Amazon looks set to bring its checkout-free convenience stores this side of the Atlantic.
On Monday the online giant posted a video to promote the new Amazon Go concept, which is due to get its first outing early next year in Seattle. On the same day it trademarked the name ‘Amazon Go’ in the UK, The Grocer can reveal.
Amazon would not comment on its plans, but experts believed the UK would be the next logical destination for the stores, which eliminate the need for customers to pay for goods at a checkout.
Instead, customers will be able to use their smartphones to download the Amazon Go app, which will track everything they take from the shelves and charge their Amazon account accordingly when they walk out.
Neil Saunders, MD of retail research agency Conlumino, said Amazon would be likely to see the UK as its next market after the US. But he warned the UK environment was much tougher to crack, having worked in both countries.
“In the US, even in New York, convenience stores tend to be independently owned and fairly expensive,” he said. “Whereas the UK is saturated with convenience stores and margins are very thin.”
Saunders doubted the checkout-eliminating technology would be enough to tempt consumers on its own. Amazon’s plans to stock fresh “ready-to-eat” breakfast, lunch, dinner, and snack options could be a larger draw, he argued. “In that way they become a threat to players like Pret and that’s more of an opportunity,” he said.

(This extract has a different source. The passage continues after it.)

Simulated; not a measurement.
{"material": "amorphous SiO₂/largely crystalline HfO₂ with an oxide layer of 50% La and 50% Pr", "family": "dipole layers between amorphous silica and largely crystalline hafnia", "design": {"dopant": "Pr", "codopant": "La", "share": 50}, "added_cations_1e14_per_cm2": {"La": 3.63, "Pr": 3.63}, "method": "Learned potentials made this structure. NEP89 quenched the two films, and PET-MAD relaxed them, and then, with every mass set to 25 u, melted the middle of the stack at 5000 K, held it at 3200 K for 4.5 ps, cooled it to 1400 K in 9 ps and then to 100 K, and relaxed it. r²SCAN in our DFT code at 500 eV (PAW, Γ point, dipole correction) then relaxed it for up to 12 steps, towards 0.12 eV/Å. Atoms tagged 0 stayed where the potentials put them, and those tagged 2 moved as one body. The undoped stacks' and crystalline oxides' values were calculated beforehand in our DFT code, with the same PAW files. A threshold shift is the vacuum step of a blank, which is the same stack with a layer of HfO₂, less this stack's. The learned potential is poor for open 4f shells, so it melted La in place of Pr, and only the DFT relaxation tells the two apart. There Pr is trivalent, with its 4f electrons held in the core, so their levels are left out of the gap.", "check_against_measurements": "This method missed its check: for six elements, differences between mean shifts were 0.32 V off, where 0.25 was allowed and predicting no change gives 0.44. That supports a large change's direction, and not its size. The other quantities are unchecked. No measured shift was compared for Pr.", "limits": "There is no silicon channel, gate metal or fixed charge, and the layer was put at the interface by hand. The potentials have no explicit long-range electrostatics. PET-MAD's energies favour large dipoles more than r²SCAN's do, so it probably exaggerates differences between layers. The slab's free faces can set its gap. The melt's height is fixed by an assumed volume for each oxide, which the added thickness mostly repeats.", "note": "This is one small glass. Its step scatters from glass to glass by 0.6 to 1.2 V, depending on the layer, so only the mean of many is a prediction. A state's shares are as our DFT code divides it among the atoms, and another division would give other shares.", "caution": "Some of these results are doubtful; see the notes after them.", "zero_of_the_shifts": "The blank only adds HfO₂ to HfO₂, which should shift nothing, yet its vacuum step lies 0.26 ± 0.05 V from that of the stack with no layer, for an unknown cause. So the zero of these shifts is unsure by about that much, and those from the blank were mostly more negative than the measured ones.", "threshold_shift_of_all_cells_V": {"mean": -0.665, "standard_error": 0.074, "cells": 126, "mean_from_the_stack_with_no_layer": -0.4}, "r2SCAN": {"vacuum_step_hafnia_less_silica_eV": 0.004, "slab_gap_eV": 4.066, "highest_filled_state_shares": {"O": 0.95, "Si": 0.0, "Hf": 0.05, "Pr": 0.0, "La": 0.0}, "lowest_empty_state_shares": {"O": 0.59, "Si": 0.08, "Hf": 0.12, "Pr": 0.1, "La": 0.11}, "threshold_shift_V": -1.845, "largest_force_left_eV_per_angstrom": 0.241, "dopants": {"La": {"effective_coordination_number": 5.61, "oxygen_bond_angstrom": 2.456, "share_of_its_oxygens_on_Si": 0.41, "share_of_its_oxygens_on_Hf": 0.64}, "Pr": {"effective_coordination_number": 5.29, "oxygen_bond_angstrom": 2.396, "share_of_its_oxygens_on_Si": 0.44, "share_of_its_oxygens_on_Hf": 0.5}}, "Si_O_Si_bridges": 39, "oxygens_on_one_Si": 18, "O_O_bonds": 0}, "structure_from_the_learned_potentials": {"cell_angstrom": [10.5, 10.5, 30.0], "elements": "O Si O Si O O Si Si O Si O Si O O O O Si O O O O Si Si O O O Si O O O O O Si O O O O Si O O O O Si O O Si Si Si O O O Si O O Si O O O O O O Si Si O O O O O Si Si Si Si O Hf O O Hf O O O Hf Hf O O O Hf O Hf O Hf O O Hf O O O O Hf O O O O O Hf Hf O O Hf Hf O O Hf Hf O Hf O O Hf O O O O O O O O Hf O Hf O Hf O O O O O O Hf O O O Hf Hf Hf Pr La O O O O Pr O Pr O O O Pr O La La La O O O", "tags": "00111000011111000101011110011001010101110110101111110011011000000000001111222222211212111121222212111111212122222222212111122221112212121111211111111111111111111111", "positions_angstrom": [[10.264, 2.8, 5.649], [2.263, 7.018, 7.194], [2.531, 1.991, 16.77], [6.896, 0.879, 17.044], [3.571, 6.612, 11.031], [3.798, 2.827, 8.438], [10.419, 5.594, 7.689], [8.931, 3.667, 6.158], [3.517, 6.931, 6.19], [3.806, 4.512, 12.564], [4.099, 3.784, 11.052], [3.782, 2.518, 10.033], [7.249, 4.647, 12.355], [4.902, 9.191, 10.758], [2.628, 7.058, 8.774], [5.298, 7.05, 8.014], [6.586, 6.3, 8.607], [10.101, 10.333, 14.389], [7.691, 7.498, 8.672], [8.749, 6.377, 10.77], [1.378, 5.684, 7.01], [9.737, 10.495, 15.95], [3.807, 10.339, 13.718], [9.354, 2.613, 10.272], [0.497, 0.097, 11.216], [4.754, 1.205, 6.497], [3.985, 2.627, 6.834], [7.053, 0.194, 10.978], [0.666, 2.262, 12.384], [5.816, 10.239, 8.468], [1.142, 0.468, 6.279], [3.69, 8.696, 13.447], [9.658, 3.0, 8.719], [5.277, 0.417, 13.461], [2.437, 2.69, 6.286], [2.371, 1.838, 10.434], [10.167, 6.987, 8.466], [7.287, 5.904, 11.391], [4.966, 1.436, 10.366], [3.135, 10.425, 15.18], [7.506, 3.908, 5.372], [1.64, 8.394, 10.751], [5.723, 10.423, 10.117], [3.308, 9.922, 7.589], [8.549, 2.036, 12.68], [5.055, 7.336, 6.427], [0.592, 9.424, 10.122], [9.043, 7.396, 9.551], [6.338, 5.696, 10.076], [7.032, 2.414, 16.612], [9.564, 8.807, 10.187], [0.78, 5.442, 12.301], [1.452, 8.335, 6.686], [1.031, 9.946, 8.686], [2.214, 6.947, 10.3], [8.099, 10.408, 16.354], [5.306, 8.948, 6.204], [2.176, 4.694, 12.84], [6.761, 7.261, 12.165], [5.923, 6.235, 5.562], [10.247, 4.506, 8.871], [1.723, 9.815, 7.264], [6.281, 4.722, 6.133], [6.855, 5.044, 7.622], [4.933, 3.802, 6.205], [8.547, 2.899, 7.541], [9.44, 5.187, 6.468], [0.447, 2.175, 8.134], [0.943, 2.064, 6.565], [4.836, 10.209, 7.162], [1.63, 1.18, 11.721], [9.702, 2.842, 11.901], [10.263, 1.318, 16.664], [0.966, 9.009, 18.606], [0.674, 6.378, 24.565], [0.669, 8.82, 24.626], [9.423, 2.432, 24.204], [2.42, 6.427, 22.606], [4.169, 6.377, 24.563], [2.421, 1.179, 22.622], [2.42, 7.673, 24.195], [4.768, 7.685, 12.105], [4.08, 5.031, 20.875], [9.42, 9.152, 22.813], [6.398, 7.04, 16.42], [5.922, 2.432, 24.204], [4.174, 10.493, 21.016], [9.363, 6.181, 20.351], [9.393, 6.457, 16.244], [3.504, 0.275, 17.155], [5.917, 6.431, 22.606], [0.722, 0.213, 21.024], [0.673, 5.014, 23.088], [2.42, 3.897, 22.807], [7.671, 8.82, 24.628], [0.671, 3.576, 24.623], [7.568, 0.028, 21.034], [9.42, 7.675, 24.197], [3.965, 4.28, 17.31], [2.728, 8.887, 17.393], [2.19, 5.926, 18.62], [5.813, 5.136, 18.827], [5.875, 2.888, 20.141], [0.406, 5.816, 17.401], [4.171, 10.266, 23.104], [9.738, 2.25, 19.317], [9.423, 6.427, 22.609], [2.518, 1.026, 20.456], [7.672, 10.268, 23.107], [5.922, 3.902, 22.809], [7.672, 1.134, 24.581], [2.421, 2.429, 24.204], [0.671, 10.266, 23.105], [9.424, 3.898, 22.805], [7.674, 5.014, 23.086], [0.674, 1.132, 24.581], [4.169, 8.818, 24.625], [9.366, 0.637, 20.363], [4.172, 1.132, 24.58], [0.731, 3.928, 16.862], [7.631, 7.371, 19.78], [9.454, 4.966, 18.758], [10.276, 7.308, 18.746], [5.922, 9.156, 22.817], [7.674, 3.576, 24.619], [5.921, 1.183, 22.622], [5.92, 7.674, 24.195], [4.611, 5.814, 13.107], [5.856, 0.951, 20.35], [9.613, 9.778, 19.021], [4.17, 5.013, 23.088], [2.42, 9.152, 22.814], [7.729, 5.076, 20.955], [9.422, 1.178, 22.623], [1.84, 8.37, 20.219], [7.669, 6.379, 24.559], [10.45, 9.14, 16.605], [4.179, 3.664, 19.205], [0.704, 5.558, 20.974], [7.142, 0.878, 18.692], [4.17, 3.575, 24.62], [0.846, 2.302, 17.975], [2.512, 6.552, 20.462], [6.004, 6.326, 20.401], [8.176, 8.124, 17.574], [4.217, 6.757, 17.383], [2.695, 0.52, 12.699], [4.221, 1.4, 18.954], [8.236, 8.292, 14.198], [10.016, 4.408, 12.285], [2.712, 3.848, 15.467], [1.124, 5.849, 10.75], [6.231, 2.308, 12.481], [5.493, 0.085, 16.832], [0.474, 6.715, 13.219], [1.747, 0.441, 18.64], [7.645, 6.298, 14.611], [1.916, 6.325, 15.971], [8.551, 9.796, 12.68], [1.297, 8.2, 14.771], [7.665, 3.546, 18.572], [2.256, 2.88, 19.702], [4.436, 7.359, 19.692], [4.254, 3.324, 13.59]]}, "structure_after_r2SCAN": {"cell_angstrom": [10.5, 10.5, 30.0], "elements": "O Si O Si O O Si Si O Si O Si O O O O Si O O O O Si Si O O O Si O O O O O Si O O O O Si O O O O Si O O Si Si Si O O O Si O O Si O O O O O O Si Si O O O O O Si Si Si Si O Hf O O Hf O O O Hf Hf O O O Hf O Hf O Hf O O Hf O O O O Hf O O O O O Hf Hf O O Hf Hf O O Hf Hf O Hf O O Hf O O O O O O O O Hf O Hf O Hf O O O O O O Hf O O O Hf Hf Hf Pr La O O O O Pr O Pr O O O Pr O La La La O O O", "tags": "00111000011111000101011110011001010101110110101111110011011000000000001111222222211212111121222212111111212122222222212111122221112212121111211111111111111111111111", "positions_angstrom": [[10.264, 2.8, 5.649], [2.263, 7.018, 7.194], [3.231, 2.372, 16.613], [7.56, 1.217, 16.844], [3.658, 6.717, 11.026], [3.798, 2.827, 8.438], [10.419, 5.594, 7.689], [8.931, 3.667, 6.158], [3.517, 6.931, 6.19], [3.909, 4.44, 12.43], [4.19, 3.797, 10.906], [3.819, 2.473, 10.004], [7.372, 4.591, 12.298], [5.127, 9.146, 10.788], [2.628, 7.058, 8.774], [5.298, 7.05, 8.014], [6.586, 6.3, 8.607], [10.592, 10.641, 14.177], [7.691, 7.498, 8.672], [8.801, 6.384, 10.758], [1.378, 5.684, 7.01], [10.38, 10.862, 15.752], [4.063, 10.415, 13.62], [9.358, 2.578, 10.258], [0.569, 0.07, 11.218], [4.754, 1.205, 6.497], [3.985, 2.627, 6.834], [7.202, 0.316, 10.831], [0.743, 2.246, 12.315], [5.816, 10.239, 8.468], [1.142, 0.468, 6.279], [3.913, 8.755, 13.449], [9.658, 3.0, 8.719], [5.532, 0.424, 13.233], [2.437, 2.69, 6.286], [2.415, 1.806, 10.408], [10.167, 6.987, 8.466], [7.364, 5.903, 11.424], [4.997, 1.395, 10.34], [3.581, 10.699, 15.107], [7.506, 3.908, 5.372], [1.609, 8.344, 10.768], [5.831, 10.421, 10.108], [3.308, 9.922, 7.589], [8.651, 2.045, 12.699], [5.055, 7.336, 6.427], [0.606, 9.402, 10.114], [9.046, 7.415, 9.546], [6.365, 5.77, 10.118], [7.742, 2.748, 16.418], [9.567, 8.837, 10.156], [0.902, 5.305, 12.24], [1.452, 8.335, 6.686], [1.031, 9.946, 8.686], [2.281, 6.939, 10.311], [8.742, 10.706, 16.166], [5.306, 8.948, 6.204], [2.288, 4.554, 12.739], [6.91, 7.198, 12.332], [5.923, 6.235, 5.562], [10.247, 4.506, 8.871], [1.723, 9.815, 7.264], [6.281, 4.722, 6.133], [6.855, 5.044, 7.622], [4.933, 3.802, 6.205], [8.547, 2.899, 7.541], [9.44, 5.187, 6.468], [0.447, 2.175, 8.134], [0.943, 2.064, 6.565], [4.836, 10.209, 7.162], [1.725, 1.144, 11.723], [9.782, 2.816, 11.866], [10.916, 1.695, 16.43], [1.715, 9.358, 18.48], [1.408, 6.723, 24.365], [1.402, 9.164, 24.426], [10.157, 2.776, 24.003], [3.153, 6.772, 22.406], [4.903, 6.721, 24.363], [3.154, 1.524, 22.422], [3.153, 8.018, 23.995], [4.924, 7.661, 12.154], [4.822, 5.368, 20.69], [10.154, 9.497, 22.613], [7.252, 7.271, 16.208], [6.656, 2.776, 24.004], [4.887, 10.849, 20.812], [10.089, 6.526, 20.156], [10.286, 6.882, 16.017], [4.166, 0.617, 16.984], [6.651, 6.776, 22.405], [1.461, 0.555, 20.817], [1.406, 5.359, 22.888], [3.154, 4.242, 22.606], [8.405, 9.164, 24.428], [1.405, 3.921, 24.422], [8.291, 0.392, 20.838], [10.154, 8.02, 23.996], [4.751, 4.658, 17.102], [3.525, 9.219, 17.412], [2.969, 6.201, 18.452], [6.544, 5.492, 18.64], [6.587, 3.234, 19.955], [1.209, 6.13, 17.286], [4.904, 10.611, 22.904], [10.43, 2.588, 19.117], [10.157, 6.772, 22.409], [3.239, 1.414, 20.265], [8.406, 10.612, 22.906], [6.656, 4.247, 22.609], [8.406, 1.479, 24.381], [3.155, 2.774, 24.004], [1.404, 10.611, 22.905], [10.158, 4.242, 22.604], [8.408, 5.358, 22.885], [1.408, 1.477, 24.381], [4.902, 9.163, 24.424], [10.093, 0.978, 20.182], [4.906, 1.477, 24.38], [1.385, 4.263, 16.67], [8.363, 7.714, 19.562], [10.137, 5.338, 18.536], [11.024, 7.651, 18.564], [6.656, 9.501, 22.616], [8.408, 3.921, 24.419], [6.655, 1.528, 22.422], [6.654, 8.019, 23.995], [4.627, 5.754, 13.058], [6.567, 1.299, 20.16], [10.324, 10.107, 18.862], [4.904, 5.358, 22.887], [3.153, 9.497, 22.613], [8.462, 5.424, 20.755], [10.155, 1.523, 22.423], [2.524, 8.67, 20.089], [8.403, 6.724, 24.359], [11.103, 9.533, 16.446], [4.892, 4.019, 18.989], [1.43, 5.885, 20.764], [7.8, 1.185, 18.479], [4.904, 3.92, 24.42], [1.532, 2.623, 17.763], [3.256, 6.875, 20.293], [6.744, 6.671, 20.211], [8.987, 8.452, 17.391], [4.974, 7.135, 17.201], [2.85, 0.478, 12.623], [4.921, 1.779, 18.768], [9.164, 8.4, 13.941], [10.075, 4.369, 12.2], [3.383, 4.277, 15.362], [1.246, 5.777, 10.713], [6.355, 2.35, 12.249], [6.14, 0.477, 16.564], [0.523, 6.482, 13.231], [2.438, 0.807, 18.454], [8.496, 6.416, 14.473], [2.595, 6.648, 15.805], [8.791, 10.07, 12.648], [1.297, 8.236, 14.528], [8.372, 3.87, 18.408], [2.962, 3.252, 19.498], [5.165, 7.7, 19.521], [4.435, 3.243, 13.395]]}, "notes_on_the_results": {"known_limit": "Where our DFT code holds a lanthanide's 4f shell in the core, it uses pslibrary's PAW files with an added f projector. That projector was set by agreement with VASP, so a repeat in VASP isn't wholly independent. "}, "run_times": ["melt and quench of 2 cells with the learned potential PET-MAD, 64 runs (164 atoms): 2,612 to 6,873 s each on 4 vCPUs (AMD EPYC, Intel Xeon).", "r²SCAN relaxation in our DFT code, 126 runs (164 atoms): 172 to 1,145 s each on 16 vCPUs (AMD EPYC, Intel Xeon).", "HSE06 single point in our DFT code, 4 runs (164 atoms): 485 to 807 s each on 16 vCPUs (AMD EPYC, Intel Xeon)."]}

Geoffrey Barraclough, head of propositions at payment technology company EVO, also said the checkout-free technology was unlikely to hold “mass market” appeal. The cost of the system was likely to push up grocery prices, he forecast. “Any other retailer confronted with the cost of this would laugh and say that’s ridiculous. So it’s not going to be a discount store.
“Amazon does have a demographic. It’s aiming at a certain group of people who would find the technology inordinately cool rather than people who would find it creepy and invasive.”